### What the exercise asks
According to the text excerpt about Carter's lawsuit, how much business does the lawsuit claim he lost in the wake of the allegations? Please answer with the amount only.

### Text excerpt
++++++++
According to that report, Carter’s lawsuit claims the women are seeking to “destroy innocent lives” and “defame and vilify Carter and otherwise ruin his reputation for the purposes of garnering attention and fame and/or extorting money from Carter.” It also claims that Carter lost $2.3m in business in the wake of the allegations. “Carter will not allow himself to be smeared in this way,” the lawsuit reads. “Protecting one’s reputation and name by calling a liar a liar is not victim blaming or bullying. It is simply telling the truth.”
In December 2022, Shannon Ruth filed a civil sexual battery lawsuit against Carter, alleging that he had assaulted her after a show in Tacoma, Washington, when she was 17. “Just because Nick Carter is a celebrity does not mean that he is excused from his crimes,” she said during a press conference at the time. “I am a survivor and always will be.”
Carter’s lawsuit also names Melissa Schuman, a former member of the girl group Dream, who had accused him of rape in 2017. Carter denied both allegations at the time, describing Ruth’s claim as “legally meritless but also entirely untrue”. He said that he was “shocked and saddened” by Schuman’s allegations, saying that she “never expressed to me while we were together or at any time since that anything we did was not consensual”.
In his lawsuit, Carter claims that Schuman and her father, Jerome Schuman “coax[ed]” Ruth “to inflate her initial claim of being abused at the hands of a third-party, to being physically abused at the specific hands of Carter, and, finally, to being sexually assaulted by Carter.” It also claims that Ruth made multiple phone reports to Tacoma police that included “discrepancies and inconsistencies”.
In a statement to the Times, an attorney for Ruth said that Carter had a “long history of abusing females”, and that “a jury will weigh the evidence and decide”.
++++++++
### Supplied material
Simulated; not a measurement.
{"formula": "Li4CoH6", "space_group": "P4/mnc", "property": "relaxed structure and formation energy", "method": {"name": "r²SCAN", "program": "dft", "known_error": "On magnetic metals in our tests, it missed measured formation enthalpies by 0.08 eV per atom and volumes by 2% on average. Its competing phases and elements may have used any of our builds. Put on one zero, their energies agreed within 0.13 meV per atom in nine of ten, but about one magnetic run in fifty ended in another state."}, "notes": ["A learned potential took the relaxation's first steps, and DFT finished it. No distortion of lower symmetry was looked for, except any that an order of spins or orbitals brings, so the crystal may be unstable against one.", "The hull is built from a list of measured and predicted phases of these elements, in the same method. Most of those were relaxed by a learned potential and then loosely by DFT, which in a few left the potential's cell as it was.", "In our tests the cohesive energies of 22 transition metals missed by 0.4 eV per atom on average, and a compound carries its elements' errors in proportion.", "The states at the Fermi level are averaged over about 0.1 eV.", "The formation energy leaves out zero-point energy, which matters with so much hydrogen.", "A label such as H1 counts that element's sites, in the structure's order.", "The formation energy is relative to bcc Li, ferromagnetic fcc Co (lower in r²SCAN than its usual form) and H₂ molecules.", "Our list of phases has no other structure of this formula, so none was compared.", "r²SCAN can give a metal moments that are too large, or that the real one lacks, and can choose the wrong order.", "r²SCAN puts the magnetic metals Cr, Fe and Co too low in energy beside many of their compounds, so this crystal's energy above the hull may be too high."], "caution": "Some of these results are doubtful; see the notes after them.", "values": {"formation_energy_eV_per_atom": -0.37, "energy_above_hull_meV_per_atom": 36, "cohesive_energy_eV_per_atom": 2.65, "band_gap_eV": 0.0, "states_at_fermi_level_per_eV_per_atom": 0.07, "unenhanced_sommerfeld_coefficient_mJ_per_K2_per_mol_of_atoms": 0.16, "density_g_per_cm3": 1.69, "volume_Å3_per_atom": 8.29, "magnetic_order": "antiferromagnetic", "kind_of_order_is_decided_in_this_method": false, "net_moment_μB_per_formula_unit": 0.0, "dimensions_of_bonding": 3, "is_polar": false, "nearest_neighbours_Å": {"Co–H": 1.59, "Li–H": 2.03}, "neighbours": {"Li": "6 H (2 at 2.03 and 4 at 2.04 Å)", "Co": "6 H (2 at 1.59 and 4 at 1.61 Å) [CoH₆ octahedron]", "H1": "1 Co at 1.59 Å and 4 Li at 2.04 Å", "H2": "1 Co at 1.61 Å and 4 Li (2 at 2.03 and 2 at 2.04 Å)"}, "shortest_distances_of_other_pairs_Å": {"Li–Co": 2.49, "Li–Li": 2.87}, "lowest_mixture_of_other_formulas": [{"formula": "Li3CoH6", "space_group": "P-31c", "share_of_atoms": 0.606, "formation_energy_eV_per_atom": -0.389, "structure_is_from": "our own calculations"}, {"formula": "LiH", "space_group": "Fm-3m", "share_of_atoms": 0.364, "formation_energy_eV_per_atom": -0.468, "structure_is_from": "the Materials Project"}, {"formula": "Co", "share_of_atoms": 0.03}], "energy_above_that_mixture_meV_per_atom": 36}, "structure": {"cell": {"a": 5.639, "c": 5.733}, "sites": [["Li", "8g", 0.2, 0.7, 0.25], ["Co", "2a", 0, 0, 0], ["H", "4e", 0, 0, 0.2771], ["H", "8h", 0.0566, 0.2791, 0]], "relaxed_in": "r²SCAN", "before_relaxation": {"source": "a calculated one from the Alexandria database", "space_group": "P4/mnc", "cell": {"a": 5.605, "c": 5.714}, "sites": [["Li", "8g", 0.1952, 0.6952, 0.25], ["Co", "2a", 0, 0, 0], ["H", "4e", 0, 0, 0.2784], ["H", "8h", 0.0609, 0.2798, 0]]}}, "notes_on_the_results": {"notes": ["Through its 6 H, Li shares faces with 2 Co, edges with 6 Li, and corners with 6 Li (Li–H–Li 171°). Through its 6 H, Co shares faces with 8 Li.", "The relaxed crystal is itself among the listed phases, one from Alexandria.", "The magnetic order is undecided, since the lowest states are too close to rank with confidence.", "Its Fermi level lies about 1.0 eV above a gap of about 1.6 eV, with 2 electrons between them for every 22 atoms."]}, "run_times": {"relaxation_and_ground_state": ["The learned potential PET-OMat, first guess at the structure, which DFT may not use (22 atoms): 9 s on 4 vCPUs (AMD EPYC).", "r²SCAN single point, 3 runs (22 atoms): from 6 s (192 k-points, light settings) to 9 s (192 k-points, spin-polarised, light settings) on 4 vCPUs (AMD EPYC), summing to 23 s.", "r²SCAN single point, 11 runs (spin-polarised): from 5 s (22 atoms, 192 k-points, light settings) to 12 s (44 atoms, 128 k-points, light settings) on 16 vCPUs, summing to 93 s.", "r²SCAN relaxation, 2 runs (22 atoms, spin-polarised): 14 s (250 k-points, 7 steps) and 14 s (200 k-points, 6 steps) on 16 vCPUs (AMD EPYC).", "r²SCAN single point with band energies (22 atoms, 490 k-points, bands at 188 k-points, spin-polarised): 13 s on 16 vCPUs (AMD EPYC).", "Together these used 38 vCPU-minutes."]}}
++++++++
### Problem solution
$2.3m